Royal Mail surpasses goals as it posts £200m profit

LONDON - Royal Mail is ahead of its targets and is set to report a £200m profit this year despite the £40m cost of crippling strikes.

According to reports chief executive Adam Crozier and chairman Allan Leighton will present the profit as proof that their ambitious three-year turnaround plan is working.

Royal Mail is currently in the second year of the turnaround, which has as its goal profits of at least £400m by the end of the next financial year.

To achieve that goal it is being estimated that Royal Mail still needs to cut another 12,000 jobs as part of its £1.3bn cost-cutting plan. The 12,000 job losses are part of the overall target of 30,000, which were approved last year by the government.

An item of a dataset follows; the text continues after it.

First-principles data

| crystal | symmetry | system | experiment | functional | remark | result |
|---|---|---|---|---|---|---|
| (100)-oriented orthorhombic GeO2 surface | Pnma, #62 | film thickness 4.8 Å | bulk GeO2 (rutile, P42/mnm): band gap 4.68 eV (10 K, optical absorption) | GW (G0W0@r²SCAN) | - | calculated smallest direct gap 6.199 eV |
| tetragonal Y5Ru4Ga | P4/mmm, #123 | neutral vacancy on the Y sublattice (V(Y)) (8-fold site), 40-atom supercell | - | r2SCAN | - | density of states within about 0.4 eV of the Fermi level 0.767 states/eV per atom |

The Observer newspaper reported at the weekend that the figures will be welcomed by trade unions despite the fact that Leighton described last year's strikes over pay as "commercial suicide".

In the year to March 31 2003 Royal Mail halved its losses to £611m from £1.1bn previously. In November Royal Mail revealed it had made a £3m profit in the first half of this financial year marking the first time in five years it had been in the black so early in the period.

News of the profit follows the recent deal signed with rival UK Mail, a subsidiary of Business Post, whereby Royal Mail charges the firm 13p per letter to deliver its post. The deal was the first deal of its kind in the UK to carry post over the so-called "final mile".